#### The task
The line that contains "Within r2SCAN+rVV10, B1" marks the end: retype the data below exactly from its first line through that line.

[Items listed in a dataset]
#####
First-principles data

C1 Hf2 N3 V2 (space group No. 65) was studied in PET-OMat-S (machine-learned potential), where its formation energy equals -1.24 eV/atom.
Within PBEsol, Cu2 Lu2 Pb1 S6 Sr1 (space group No. 38) (+1.5% uniaxial strain along [100]) is found to have a volume of 20.4 Å³/atom.
Co6Ag (space group C2/m) was studied in r2SCAN, where its volume equals 11.8 Å³/atom.
YbGa2P2 (space group P-3m1) was studied in MACE-MPA-0 (machine-learned potential), where its lowest optical phonon at the zone centre (negative if imaginary) equals 95.10 cm⁻¹.
C2 Si1 Ti1 (space group No. 186) was studied in GW (G0W0@PBEsol), where its calculated band gap equals 1.68 eV.
Al6 Mn5 (space group No. 71) was studied in r2SCAN, where its volume equals 14.2 Å³/atom.
Within r2SCAN+rVV10, B1 Fe6 Ga1 In1 (space group No. 174) (no spin) is found to have a density of states within about 0.2 eV of the Fermi level of 1.776 states/eV per atom and an energy relative to the ferromagnetic start of 940.4 meV per Fe atom.
Within PBEsol, Bi1 Pd8 Zn2 (space group No. 12) is found to have a formation energy of -0.32 eV/atom.
Within r2SCAN, Ga1 Lu1 Zn2 (space group No. 63) is found to have a formation energy of -0.46 eV/atom.
Within HISS, Al1 Pu1 Rh1 (space group No. 189) (remark: not the ground state) is found to have a net magnetic moment of 1.77 μB/atom.
Within rev-vdW-DF2, Au2 Ca2 F2 S1 Te1 (space group No. 99) is found to have a volume of 18.7 Å³/atom.
Within HSE06, As1 Ca2 Sb1 Zn1 (space group No. 36) is found to have a calculated smallest direct gap of 1.378 eV.
ordered Hg0.2Zn0.8S0.6Se0.4 (space group No. 44) was studied in PBEsol, where its bulk modulus equals 69 GPa.
Within SevenNet-l3i5 (machine-learned potential), As1 O4 Y1 (space group No. 14) is found to have a formation energy of -2.15 eV/atom.
Within PBEsol, Nb10Pb7 (space group P-31m) is found to have a volume of 20.6 Å³/atom.
Within r2SCAN+D3(BJ), C4 N5 Te3 (space group No. 2) (at 4.5 GPa) is found to have a volume of 14.0 Å³/atom.
ordered Al0.25Ga0.75N (space group No. 38) (on the lattice of AlIn3N4) was studied in TPSSh, where its calculated smallest direct gap equals 1.536 eV. In the lab, Al0.25Ga0.75N (alloy, P63mc) shows a band gap of 3.95 eV (film, 106 nm, 300 K, spectroscopic ellipsometry).
ordered MgHf0.5Zr0.5RhGa (space group No. 115) was studied in PBEsol+SOC, where its density of states within about 0.2 eV of the Fermi level equals 0.552 states/eV per atom.
Within LDA, Al1 Ir1 Mg1 Zr1 (space group No. 216) (remark: without LO-TO splitting) is found to have a highest zone-center phonon frequency of 346 cm-1.
Ag1 In1 Se2 (space group No. 84) was studied in LAK, where its calculated smallest direct gap equals 2.875 eV. As measured, Ag1 In1 Se2 (chalcopyrite, I-42d) has a band gap of 1.24 eV (direct).
Ca1 Cu6 La1 Y1 (space group No. 191) was studied in r2SCAN, where its density of states within about 0.4 eV of the Fermi level equals 0.604 states/eV per atom.
Si2GeC3 (space group Cm) (Cm order with 36% unlike pairs) was studied in GAM (remark: doubtful: it includes the strain energy of another functional's geometry), where its formation energy equals 0.12 eV/atom.
Within optB88-vdW, Sc2C (space group P-3m1) is found to have a reflectance at 589 nm of 37.76 %, a refractive index at 589 nm of 2.732, an extinction coefficient at 589 nm of 1.905, a refractive index at 193 nm of 1.339 and an extinction coefficient at 193 nm of 1.982.
LiSc4Ru2 (space group R-3m) was studied in r2SCAN (remark: without LO-TO splitting), where its highest zone-center phonon frequency equals 406 cm-1.
Within HSE06, P1 Sn1 Ti2 (space group No. 194) is found to have a density of states within about 0.2 eV of the Fermi level of 0.687 states/eV per atom.
Within HISS, Ag4 Sc1 Sr2 Y1 Zn4 (space group No. 12) is found to have a density of states within about 0.4 eV of the Fermi level of 0.625 states/eV per atom.
Within LDA (VWN), Br1 O1 Sb1 (space group No. 129) (+1.5% biaxial strain in the (001) plane) is found to have a calculated band gap of 1.42 eV.
Ba1 Ge3 Pt1 (space group No. 107) was studied in LAK (remark: doubtful: it includes the strain energy of another functional's geometry), where its formation energy equals -0.58 eV/atom.
Within PBEsol, Cu1 Fe1 Si1 (space group No. 194) (remark: not the ground state) is found to have an elastic constant C13 of 94.80 GPa, an elastic constant C33 of 384.2 GPa, an elastic constant C44 of 59.03 GPa, a largest spin moment on one atom of 1.305 μB, a Poisson's ratio (Hill average) of 0.352 and a longitudinal speed of sound in a polycrystal of 6.135 km/s.
Al2 O5 Sr2 (space group No. 123) was studied in r2SCAN, where its density equals 4.765 g/cm³, its mean distance to the nearest neighbour equals 2.017 Å, its lattice constant a equals 3.748 Å, its lattice constant c equals 7.669 Å and its mean distance from the Al site to its 5 nearest neighbours equals 1.878 Å.
O6 Pb2 Ru1 Ta1 (space group No. 123) (at 10 GPa) was studied in r2SCAN+SOC, where its net magnetic moment equals 0.10 μB/atom.
Within TM, Nb is found to have a volume of 17.8 Å³/atom. Experiment gives Nb (Im-3m) a volume of 18.56 Å³/atom (diffraction).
#####
#### Exercise output
First-principles data

C1 Hf2 N3 V2 (space group No. 65) was studied in PET-OMat-S (machine-learned potential), where its formation energy equals -1.24 eV/atom.
Within PBEsol, Cu2 Lu2 Pb1 S6 Sr1 (space group No. 38) (+1.5% uniaxial strain along [100]) is found to have a volume of 20.4 Å³/atom.
Co6Ag (space group C2/m) was studied in r2SCAN, where its volume equals 11.8 Å³/atom.
YbGa2P2 (space group P-3m1) was studied in MACE-MPA-0 (machine-learned potential), where its lowest optical phonon at the zone centre (negative if imaginary) equals 95.10 cm⁻¹.
C2 Si1 Ti1 (space group No. 186) was studied in GW (G0W0@PBEsol), where its calculated band gap equals 1.68 eV.
Al6 Mn5 (space group No. 71) was studied in r2SCAN, where its volume equals 14.2 Å³/atom.
Within r2SCAN+rVV10, B1 Fe6 Ga1 In1 (space group No. 174) (no spin) is found to have a density of states within about 0.2 eV of the Fermi level of 1.776 states/eV per atom and an energy relative to the ferromagnetic start of 940.4 meV per Fe atom.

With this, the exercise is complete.